23. In fairness and in view of the fact that the decision in Abdul Rashid Rather had attained finality, the State authorities ought to have gracefully

accepted the decision by granting similar benefits to the present writ Petitioners. It, however, challenged the order passed by the Single Judge. The

Division Bench of the High Court ought to have dismissed the letters patent appeal by affirming the order of the Single Judge. The letters patent

appeal, however, was allowed by the Division Bench and the judgment and order of the learned Single Judge was set aside. In our considered

view, the order passed by the learned Single Judge was legal, proper and in furtherance of justice, equity and fairness in action.
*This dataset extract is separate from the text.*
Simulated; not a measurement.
{"formula": "La2CoIr", "space_group": "Amm2", "property": "relaxed structure and formation energy", "method": {"name": "r²SCAN", "program": "our DFT code", "known_error": "On magnetic metals in our tests, it missed measured formation enthalpies by 0.08 eV per atom and volumes by 2% on average. Its competing phases and elements may have used any of our builds. Put on one zero, their energies agreed within 0.13 meV per atom in nine of ten, but about one magnetic run in fifty ended in another state."}, "notes": ["A learned potential took the relaxation's first steps, and DFT finished it. No distortion of lower symmetry was looked for, except any that an order of spins or orbitals brings, so the crystal may be unstable against one.", "The values with spin–orbit coupling rest on a further run, with no atom moved and the spins started along c. All the others leave it out. In our tests on six compounds, our DFT code and VASP differed by 0.01 eV per atom on average in the coupling's effect on the formation energy.", "The hull is built from a list of measured and predicted phases of these elements, in the same method. Most of those were relaxed by a learned potential and then loosely by DFT, which in a few left the potential's cell as it was.", "In our tests the cohesive energies of 22 transition metals missed by 0.4 eV per atom on average, and a compound carries its elements' errors in proportion.", "The states at the Fermi level are averaged over about 0.1 eV.", "A label such as La1 counts that element's sites, in the structure's order.", "The formation energy is relative to double hcp La, ferromagnetic fcc Co (lower in r²SCAN than its usual form) and fcc Ir.", "Our list of phases has no other structure of this formula, so none was compared.", "r²SCAN puts the magnetic metals Cr, Fe and Co too low in energy beside many of their compounds, so one that has been made can seem unstable, most of all where that element is among its competing phases. In our tests, the formation energies of CoSb, Co₂P, Zr₂Co, HfCo₂, FeGe, FeSi and Cr₃Si lay about 0.1 to 0.2 eV per atom above measured ones, but those of Pt's alloys with Cr or Fe (CrPt₃, FePt, FePt₃ and Fe₃Pt) lay about as far below.", "r²SCAN can give a metal moments that are too large, or that the real one lacks, and can choose the wrong order."], "values": {"formation_energy_eV_per_atom": -0.35, "energy_above_hull_meV_per_atom": 163, "cohesive_energy_eV_per_atom": 5.28, "band_gap_eV": 0.0, "states_at_fermi_level_per_eV_per_atom": 0.64, "unenhanced_sommerfeld_coefficient_mJ_per_K2_per_mol_of_atoms": 1.52, "density_g_per_cm3": 9.05, "volume_Å3_per_atom": 24.27, "magnetic_order": "antiferromagnetic", "kind_of_order_is_decided_in_this_method": true, "net_moment_μB_per_formula_unit": 0.0, "formation_energy_with_spin_orbit_eV_per_atom": -0.34, "band_gap_with_spin_orbit_eV": 0.0, "states_at_fermi_level_with_spin_orbit_per_eV_per_atom": 0.62, "dimensions_of_bonding": 3, "is_polar": true, "nearest_neighbours_Å": {"Co–Ir": 2.6, "La–Ir": 2.99, "La–Co": 3.01}, "neighbours": {"La1": "4 Ir at 2.99 Å, 3 Co (2 at 3.12 and 1 at 3.46 Å) and 6 La (2 at 3.80 and 4 at 3.89 Å)", "La2": "4 Co at 3.01 Å, 3 Ir (2 at 3.19 and 1 at 3.36 Å) and 6 La (2 at 3.80 and 4 at 3.89 Å)", "Co": "2 Ir at 2.60 Å (104° apart) and 7 La (4 at 3.01, 2 at 3.12 and 1 at 3.46 Å)", "Ir": "2 Co at 2.60 Å (104° apart) and 7 La (4 at 2.99, 2 at 3.19 and 1 at 3.36 Å)"}, "lowest_mixture_of_other_formulas": [{"formula": "La2Ir", "space_group": "Pnma", "share_of_atoms": 0.75, "formation_energy_eV_per_atom": -0.685, "structure_is_from": "Alexandria"}, {"formula": "Co", "share_of_atoms": 0.25}], "energy_above_that_mixture_meV_per_atom": 163}, "structure": {"cell": {"a": 4.091, "b": 4.083, "c": 11.625}, "sites": [["La", "2a", 0, 0, 0], ["La", "2b", 0.5, 0, 0.276], ["Co", "2a", 0, 0, 0.7026], ["Ir", "2b", 0.5, 0, 0.5649]], "relaxed_in": "r²SCAN", "before_relaxation": {"source": "a calculated one from the Alexandria database", "space_group": "Amm2", "cell": {"a": 4.086, "b": 4.057, "c": 11.284}, "sites": [["La", "2a", 0, 0, 0], ["La", "2b", 0.5, 0, 0.2823], ["Co", "2a", 0, 0, 0.7134], ["Ir", "2b", 0.5, 0, 0.5723]]}}, "run_times": {"relaxation_and_ground_state": ["The learned potential PET-OMat, first guess at the structure, which DFT may not use (4 atoms): 8 s on 4 vCPUs (AMD EPYC).", "Our DFT code, r²SCAN single point, 10 runs: from 12 s (4 atoms, 324 k-points, light settings) to 45 s (8 atoms, 162 k-points, spin-polarised, light settings) on 4 vCPUs (Intel Xeon), summing to 5.0 min.", "Our DFT code, r²SCAN single point, 4 runs (spin-polarised): from 12 s (8 atoms, 200 k-points, light settings) to 44 s (8 atoms, 540 k-points) on 16 vCPUs, summing to 86 s.", "Our DFT code, r²SCAN relaxation, 3 runs (spin-polarised): from 24 s (4 atoms, 400 k-points, 7 steps) to 45 s (8 atoms, 288 k-points, 5 steps) on 16 vCPUs, summing to 1.7 min.", "Our DFT code, r²SCAN single point with band energies (8 atoms, 540 k-points, bands at 193 k-points, spin-polarised): 77 s on 16 vCPUs (Intel Xeon).", "Our DFT code, r²SCAN single point with density of states (8 atoms, 128 k-points, 1,024-point k-mesh for the density of states, spin-polarised): 20 s on 16 vCPUs (AMD EPYC).", "Our DFT code, r²SCAN+SOC single point with density of states (8 atoms, 128 k-points, 1,024-point k-mesh for the density of states): 40 s on 16 vCPUs (AMD EPYC).", "Together these used 1.8 vCPU-hours."]}}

The said order,

therefore, deserves to be restored.

The said judgment of the Hon''ble Supreme Court was followed by the Division Bench of this Court in W.A.(MD) Nos. 64, 111 to 126 of 2007

judgment dated 14.11.2008

11. The Petitioner''s service is from 01.02.1982 is certified by the Forest Ranger, Bagayam. Applying the said principle to the facts of this case,

and in the light of the statutory provision contained in Rule 11(2) of the Tamil Nadu Pension Rules, 1978, and in view of the fact that the Petitioner

having been initially appointed on 01.02.1982 and continued to serve in the department without any break-in-service, and was paid salary on

monthly basis and he having absorbed in regular service from 14.07.2004, and applying G.O(D) No. 332, Environment and Forest Department

dated 19.11.2008, granting similar benefit to a similarly placed forest watcher, I hold that the Petitioner is entitled to get his 50% of the services,

from 01.02.1982 till the date of his regularization on 14.07.2004, counted as pensionable service for the purpose of calculation of pension. The

Government Order issued in G.O. Ms. No. 430, Finance (Pension) Department, dated 06.08.2004 cannot be applied to the Petitioner as he was

continuously employed from 01.02.1982 to 30.09.2009 i.e., prior to 01.04.2003. The Petitioner''s claim shall be considered as per the

Government Letter dated 13.10.2009.

12. Hence, the writ petition is disposed of with a direction to the first Respondent to pass orders in the representation of the Petitioner dated

01.02.2011, in the light of the above findings within a period of three months from the date of receipt of a copy of this order. Connected

miscellaneous petitions is closed. However, no order as to costs.